## Brief 1
Using the passage about Rita Jolivet, explain in one or two sentences who William Poel was in relation to Rita's early acting and what his company did.
## Brief 2
List every play mentioned by title in the passage about Rita Jolivet.

## Passage for review
====

Rita had a sister and younger brother. Her sister, Leigh, was a prominent violinist who performed as Inez Henriette Jolivet. Inez was born in the United States around 1885, she was educated in France and England, studying classical violin under Henri Berthelier and Johannes Wolf. Inez had performed extensively in Europe by the time of her US debut in 1900, and from then until her death received consistently excellent reviews. She performed at the Metropolitan Opera House in New York, was decorated by both King Edward of the United Kingdom and Tsar Nicholas II of Russia.
Rita’s brother, Alfred Eugene, was almost a decade younger than she was.
Rita circulated among London’s high society. She was a close friend of the family of Lord Lowther, the British ambassador to Turkey.
Rita married Alfred Charles Stern on 14 November 1908, but the marriage fell apart quickly thereafter.
Stage and screen
Rita started acting at a young age for William Poel, who maintained a company of players which performed Shakespeare in university towns across England. Her London debut was in Much Ado About Nothing. She also played Juliet in Romeo and Juliet.
Jolivet studied under Mademoiselle Thenaud, a former leading actress of the Comédie-Française and a personal palm reader to Queen Victoria. In 1910 Jolivet was the leading lady of George Alexander’s play, The Eccentric Lord Comberdene.

====

## Data excerpts
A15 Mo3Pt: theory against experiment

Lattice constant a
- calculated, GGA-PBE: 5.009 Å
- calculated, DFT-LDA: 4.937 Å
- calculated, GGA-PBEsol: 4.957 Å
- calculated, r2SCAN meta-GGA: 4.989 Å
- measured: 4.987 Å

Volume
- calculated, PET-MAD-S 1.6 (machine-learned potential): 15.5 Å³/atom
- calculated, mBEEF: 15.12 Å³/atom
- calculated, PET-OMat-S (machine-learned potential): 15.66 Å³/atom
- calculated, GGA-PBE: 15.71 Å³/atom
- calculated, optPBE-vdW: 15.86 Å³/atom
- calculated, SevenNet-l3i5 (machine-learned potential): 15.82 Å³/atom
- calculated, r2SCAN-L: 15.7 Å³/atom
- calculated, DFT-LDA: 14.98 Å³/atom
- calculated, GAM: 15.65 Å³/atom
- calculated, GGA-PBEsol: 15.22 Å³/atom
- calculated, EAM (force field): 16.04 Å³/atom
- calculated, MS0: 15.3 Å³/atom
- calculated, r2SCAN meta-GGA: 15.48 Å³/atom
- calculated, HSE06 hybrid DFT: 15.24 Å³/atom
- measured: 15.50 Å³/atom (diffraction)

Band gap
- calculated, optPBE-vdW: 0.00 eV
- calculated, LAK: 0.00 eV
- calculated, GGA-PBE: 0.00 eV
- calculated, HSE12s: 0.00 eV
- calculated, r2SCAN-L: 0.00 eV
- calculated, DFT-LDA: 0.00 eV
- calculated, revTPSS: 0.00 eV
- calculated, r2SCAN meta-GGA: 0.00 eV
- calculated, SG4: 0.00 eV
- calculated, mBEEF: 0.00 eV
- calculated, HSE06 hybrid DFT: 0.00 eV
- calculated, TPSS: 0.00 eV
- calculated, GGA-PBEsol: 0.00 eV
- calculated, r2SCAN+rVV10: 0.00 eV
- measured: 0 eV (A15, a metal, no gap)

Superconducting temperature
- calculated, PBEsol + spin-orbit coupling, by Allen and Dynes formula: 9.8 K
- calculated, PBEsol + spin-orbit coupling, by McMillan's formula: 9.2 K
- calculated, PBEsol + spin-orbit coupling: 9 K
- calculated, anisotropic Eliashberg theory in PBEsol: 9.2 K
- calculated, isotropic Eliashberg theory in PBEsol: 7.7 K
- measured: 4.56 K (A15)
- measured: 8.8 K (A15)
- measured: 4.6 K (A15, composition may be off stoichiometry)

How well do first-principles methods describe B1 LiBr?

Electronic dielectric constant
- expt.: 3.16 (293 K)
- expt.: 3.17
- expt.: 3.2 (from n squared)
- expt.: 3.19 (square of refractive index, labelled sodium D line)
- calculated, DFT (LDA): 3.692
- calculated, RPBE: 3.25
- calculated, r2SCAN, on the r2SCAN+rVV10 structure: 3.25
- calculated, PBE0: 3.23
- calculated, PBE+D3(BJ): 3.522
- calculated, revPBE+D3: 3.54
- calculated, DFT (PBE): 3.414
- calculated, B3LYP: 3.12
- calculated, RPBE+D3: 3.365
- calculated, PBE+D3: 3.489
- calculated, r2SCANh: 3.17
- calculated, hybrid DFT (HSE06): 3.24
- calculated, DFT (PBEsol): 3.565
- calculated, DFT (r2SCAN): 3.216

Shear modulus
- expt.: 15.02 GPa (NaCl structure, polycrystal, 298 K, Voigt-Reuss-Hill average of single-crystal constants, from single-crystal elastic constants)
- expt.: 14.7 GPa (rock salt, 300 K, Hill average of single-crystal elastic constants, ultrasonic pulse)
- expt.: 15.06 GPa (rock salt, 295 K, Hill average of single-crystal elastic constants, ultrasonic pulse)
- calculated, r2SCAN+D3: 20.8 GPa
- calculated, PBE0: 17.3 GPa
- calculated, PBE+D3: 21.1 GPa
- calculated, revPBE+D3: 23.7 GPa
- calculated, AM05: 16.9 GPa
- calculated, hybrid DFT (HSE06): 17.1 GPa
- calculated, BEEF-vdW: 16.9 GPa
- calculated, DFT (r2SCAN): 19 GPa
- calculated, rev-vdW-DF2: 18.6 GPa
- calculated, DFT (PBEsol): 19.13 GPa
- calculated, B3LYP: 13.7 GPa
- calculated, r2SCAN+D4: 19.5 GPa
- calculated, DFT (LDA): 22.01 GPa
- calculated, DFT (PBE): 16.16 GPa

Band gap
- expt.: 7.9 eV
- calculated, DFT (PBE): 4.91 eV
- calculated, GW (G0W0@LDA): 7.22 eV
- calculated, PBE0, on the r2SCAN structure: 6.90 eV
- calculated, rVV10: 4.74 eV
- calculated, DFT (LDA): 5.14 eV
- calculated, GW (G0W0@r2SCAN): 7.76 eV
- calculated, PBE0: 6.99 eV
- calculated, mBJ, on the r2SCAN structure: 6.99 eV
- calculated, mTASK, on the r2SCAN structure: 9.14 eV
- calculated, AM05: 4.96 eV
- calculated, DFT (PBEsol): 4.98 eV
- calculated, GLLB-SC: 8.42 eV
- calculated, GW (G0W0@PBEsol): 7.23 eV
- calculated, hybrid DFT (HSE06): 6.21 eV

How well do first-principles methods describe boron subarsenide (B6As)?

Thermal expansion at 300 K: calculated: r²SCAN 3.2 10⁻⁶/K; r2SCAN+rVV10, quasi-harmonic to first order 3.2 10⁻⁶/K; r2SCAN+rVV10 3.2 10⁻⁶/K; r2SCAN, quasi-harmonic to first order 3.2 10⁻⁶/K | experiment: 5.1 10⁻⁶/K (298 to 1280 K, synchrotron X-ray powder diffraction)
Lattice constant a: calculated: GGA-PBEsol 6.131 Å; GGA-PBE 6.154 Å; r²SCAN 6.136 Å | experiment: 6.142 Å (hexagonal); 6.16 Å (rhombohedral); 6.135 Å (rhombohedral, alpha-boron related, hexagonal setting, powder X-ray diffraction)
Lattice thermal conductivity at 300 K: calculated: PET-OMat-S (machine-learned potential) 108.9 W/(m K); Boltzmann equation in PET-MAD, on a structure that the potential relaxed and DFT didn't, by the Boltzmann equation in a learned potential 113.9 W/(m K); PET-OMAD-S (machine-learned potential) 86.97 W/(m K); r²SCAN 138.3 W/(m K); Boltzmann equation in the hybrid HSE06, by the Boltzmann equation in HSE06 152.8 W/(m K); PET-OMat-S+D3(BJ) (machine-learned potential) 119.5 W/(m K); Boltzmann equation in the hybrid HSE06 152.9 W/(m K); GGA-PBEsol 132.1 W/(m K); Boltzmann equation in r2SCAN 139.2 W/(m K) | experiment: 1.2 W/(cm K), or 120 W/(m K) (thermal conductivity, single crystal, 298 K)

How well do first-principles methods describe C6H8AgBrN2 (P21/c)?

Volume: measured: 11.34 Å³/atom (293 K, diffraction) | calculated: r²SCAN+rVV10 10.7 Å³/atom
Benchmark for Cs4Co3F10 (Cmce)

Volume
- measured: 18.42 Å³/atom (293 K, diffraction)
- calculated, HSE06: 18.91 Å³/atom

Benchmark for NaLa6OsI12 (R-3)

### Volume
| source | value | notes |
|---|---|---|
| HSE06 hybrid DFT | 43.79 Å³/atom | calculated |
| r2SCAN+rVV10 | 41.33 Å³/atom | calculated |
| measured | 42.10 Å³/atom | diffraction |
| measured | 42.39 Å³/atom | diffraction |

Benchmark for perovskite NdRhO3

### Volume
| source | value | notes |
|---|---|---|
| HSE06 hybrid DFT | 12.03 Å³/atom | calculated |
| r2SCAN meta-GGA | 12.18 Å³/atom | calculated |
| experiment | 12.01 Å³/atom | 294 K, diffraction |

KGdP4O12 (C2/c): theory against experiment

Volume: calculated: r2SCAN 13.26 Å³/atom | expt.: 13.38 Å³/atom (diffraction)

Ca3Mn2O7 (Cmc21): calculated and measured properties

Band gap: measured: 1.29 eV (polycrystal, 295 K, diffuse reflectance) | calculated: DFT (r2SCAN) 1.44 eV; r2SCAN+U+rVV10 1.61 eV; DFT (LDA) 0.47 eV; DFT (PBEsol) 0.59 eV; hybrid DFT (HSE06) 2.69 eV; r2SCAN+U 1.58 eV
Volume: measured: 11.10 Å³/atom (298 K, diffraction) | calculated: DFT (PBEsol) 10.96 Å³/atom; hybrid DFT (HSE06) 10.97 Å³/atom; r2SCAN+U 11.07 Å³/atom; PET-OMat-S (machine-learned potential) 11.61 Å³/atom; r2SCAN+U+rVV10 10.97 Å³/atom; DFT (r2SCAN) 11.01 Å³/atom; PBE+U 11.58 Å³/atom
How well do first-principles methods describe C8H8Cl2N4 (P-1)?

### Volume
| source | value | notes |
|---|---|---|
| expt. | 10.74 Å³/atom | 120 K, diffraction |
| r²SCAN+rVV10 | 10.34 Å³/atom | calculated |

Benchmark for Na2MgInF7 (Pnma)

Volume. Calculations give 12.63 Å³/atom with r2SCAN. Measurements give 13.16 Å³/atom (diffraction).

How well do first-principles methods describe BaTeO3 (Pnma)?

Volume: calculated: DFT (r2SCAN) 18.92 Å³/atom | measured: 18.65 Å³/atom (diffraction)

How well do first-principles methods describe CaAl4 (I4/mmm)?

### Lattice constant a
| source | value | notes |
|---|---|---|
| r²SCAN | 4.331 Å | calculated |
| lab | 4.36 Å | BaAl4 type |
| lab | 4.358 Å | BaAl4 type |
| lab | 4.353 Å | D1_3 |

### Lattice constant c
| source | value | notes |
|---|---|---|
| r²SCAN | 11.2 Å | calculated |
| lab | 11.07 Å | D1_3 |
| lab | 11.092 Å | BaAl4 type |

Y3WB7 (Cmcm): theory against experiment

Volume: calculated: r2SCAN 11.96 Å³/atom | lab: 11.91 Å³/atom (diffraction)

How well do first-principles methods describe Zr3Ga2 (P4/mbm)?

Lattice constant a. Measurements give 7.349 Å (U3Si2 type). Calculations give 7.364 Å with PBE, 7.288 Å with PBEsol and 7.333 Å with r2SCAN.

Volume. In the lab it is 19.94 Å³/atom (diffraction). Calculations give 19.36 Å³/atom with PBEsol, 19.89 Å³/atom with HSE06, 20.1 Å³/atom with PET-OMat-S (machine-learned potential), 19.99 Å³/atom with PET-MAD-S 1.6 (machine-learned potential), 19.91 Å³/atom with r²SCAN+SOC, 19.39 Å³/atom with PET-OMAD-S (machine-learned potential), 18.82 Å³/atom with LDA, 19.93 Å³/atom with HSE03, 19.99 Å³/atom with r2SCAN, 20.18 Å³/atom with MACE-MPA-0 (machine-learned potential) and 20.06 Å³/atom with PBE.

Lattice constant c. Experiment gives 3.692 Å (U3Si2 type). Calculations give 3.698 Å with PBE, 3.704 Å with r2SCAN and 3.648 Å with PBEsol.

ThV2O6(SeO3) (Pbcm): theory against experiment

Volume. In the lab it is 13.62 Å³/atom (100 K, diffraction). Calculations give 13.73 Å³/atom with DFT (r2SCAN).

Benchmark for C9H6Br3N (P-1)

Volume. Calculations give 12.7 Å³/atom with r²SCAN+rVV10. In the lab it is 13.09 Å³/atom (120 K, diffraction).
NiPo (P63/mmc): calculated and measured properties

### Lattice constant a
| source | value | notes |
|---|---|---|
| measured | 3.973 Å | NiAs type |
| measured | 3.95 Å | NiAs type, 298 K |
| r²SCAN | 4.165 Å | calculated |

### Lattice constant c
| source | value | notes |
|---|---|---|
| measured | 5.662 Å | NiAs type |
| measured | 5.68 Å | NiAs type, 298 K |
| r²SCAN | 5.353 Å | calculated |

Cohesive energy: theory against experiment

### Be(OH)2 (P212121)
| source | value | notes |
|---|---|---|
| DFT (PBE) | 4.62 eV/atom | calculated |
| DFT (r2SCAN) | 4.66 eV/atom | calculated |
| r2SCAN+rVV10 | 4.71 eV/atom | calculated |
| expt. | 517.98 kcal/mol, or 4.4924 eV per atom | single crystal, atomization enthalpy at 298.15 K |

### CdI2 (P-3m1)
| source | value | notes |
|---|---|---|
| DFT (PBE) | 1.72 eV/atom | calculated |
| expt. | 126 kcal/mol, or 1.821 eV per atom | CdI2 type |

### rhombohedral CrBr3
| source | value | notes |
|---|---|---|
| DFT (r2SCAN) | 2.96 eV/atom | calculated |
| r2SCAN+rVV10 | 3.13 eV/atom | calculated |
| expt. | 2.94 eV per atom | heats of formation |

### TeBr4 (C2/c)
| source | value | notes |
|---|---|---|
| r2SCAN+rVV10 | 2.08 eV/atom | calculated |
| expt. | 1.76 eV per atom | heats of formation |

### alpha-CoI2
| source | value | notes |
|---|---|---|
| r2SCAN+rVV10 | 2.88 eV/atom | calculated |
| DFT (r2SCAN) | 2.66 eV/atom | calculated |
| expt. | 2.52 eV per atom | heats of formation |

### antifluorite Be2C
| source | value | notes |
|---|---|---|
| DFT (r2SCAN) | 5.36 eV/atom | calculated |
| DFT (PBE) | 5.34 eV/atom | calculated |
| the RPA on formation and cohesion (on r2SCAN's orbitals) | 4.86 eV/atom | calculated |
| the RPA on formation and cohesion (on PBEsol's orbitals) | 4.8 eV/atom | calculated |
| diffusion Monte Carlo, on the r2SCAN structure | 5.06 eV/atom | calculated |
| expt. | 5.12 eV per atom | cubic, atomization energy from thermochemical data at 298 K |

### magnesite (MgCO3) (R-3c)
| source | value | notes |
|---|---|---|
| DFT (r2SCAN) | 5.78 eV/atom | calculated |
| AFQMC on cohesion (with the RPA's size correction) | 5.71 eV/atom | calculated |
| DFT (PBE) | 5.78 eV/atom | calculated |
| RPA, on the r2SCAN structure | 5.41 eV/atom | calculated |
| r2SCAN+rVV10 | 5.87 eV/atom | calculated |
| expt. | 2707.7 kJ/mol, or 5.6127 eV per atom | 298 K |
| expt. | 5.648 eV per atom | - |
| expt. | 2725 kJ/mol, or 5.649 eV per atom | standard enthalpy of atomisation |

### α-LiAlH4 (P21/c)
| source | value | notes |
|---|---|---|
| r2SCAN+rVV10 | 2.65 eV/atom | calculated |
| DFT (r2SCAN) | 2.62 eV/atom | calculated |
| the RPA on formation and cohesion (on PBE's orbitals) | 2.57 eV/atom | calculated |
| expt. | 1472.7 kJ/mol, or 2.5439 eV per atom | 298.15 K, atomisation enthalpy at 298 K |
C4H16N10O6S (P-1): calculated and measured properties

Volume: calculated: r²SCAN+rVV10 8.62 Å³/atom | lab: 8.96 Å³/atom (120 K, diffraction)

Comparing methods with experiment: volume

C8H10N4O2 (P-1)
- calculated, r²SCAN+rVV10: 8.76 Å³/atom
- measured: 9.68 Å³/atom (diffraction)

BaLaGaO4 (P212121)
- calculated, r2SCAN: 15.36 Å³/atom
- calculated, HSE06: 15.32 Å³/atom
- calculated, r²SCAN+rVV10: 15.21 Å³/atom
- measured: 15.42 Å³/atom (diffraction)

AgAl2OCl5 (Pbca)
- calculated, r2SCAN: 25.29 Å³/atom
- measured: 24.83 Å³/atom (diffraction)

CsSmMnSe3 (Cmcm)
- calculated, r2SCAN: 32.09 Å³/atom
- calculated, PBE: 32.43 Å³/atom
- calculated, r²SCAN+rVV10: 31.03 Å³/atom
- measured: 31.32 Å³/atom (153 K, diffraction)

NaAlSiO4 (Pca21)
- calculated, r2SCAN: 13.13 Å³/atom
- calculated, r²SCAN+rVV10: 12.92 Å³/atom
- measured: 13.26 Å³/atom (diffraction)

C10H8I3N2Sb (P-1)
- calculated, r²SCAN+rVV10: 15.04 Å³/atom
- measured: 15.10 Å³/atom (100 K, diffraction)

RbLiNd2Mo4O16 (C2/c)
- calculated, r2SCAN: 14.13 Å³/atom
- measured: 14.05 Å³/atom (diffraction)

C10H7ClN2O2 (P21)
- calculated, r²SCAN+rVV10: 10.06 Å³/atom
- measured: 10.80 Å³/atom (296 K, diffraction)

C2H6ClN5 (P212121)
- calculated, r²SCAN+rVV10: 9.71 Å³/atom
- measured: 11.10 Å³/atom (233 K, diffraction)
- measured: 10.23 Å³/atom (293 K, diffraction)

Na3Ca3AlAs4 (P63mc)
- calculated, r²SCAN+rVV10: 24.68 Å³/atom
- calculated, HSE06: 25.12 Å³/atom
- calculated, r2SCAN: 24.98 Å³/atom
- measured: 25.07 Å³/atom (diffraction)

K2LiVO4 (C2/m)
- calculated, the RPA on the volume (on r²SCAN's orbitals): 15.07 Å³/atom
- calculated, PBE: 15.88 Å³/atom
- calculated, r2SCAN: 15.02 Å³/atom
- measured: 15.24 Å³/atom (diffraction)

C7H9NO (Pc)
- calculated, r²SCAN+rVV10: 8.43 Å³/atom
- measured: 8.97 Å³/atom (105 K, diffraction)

====

## Task answer 1
William Poel was the person for whom Rita started acting at a young age. He maintained a company of players that performed Shakespeare in university towns across England.

## Task answer 2
- Much Ado About Nothing
- Romeo and Juliet
- The Eccentric Lord Comberdene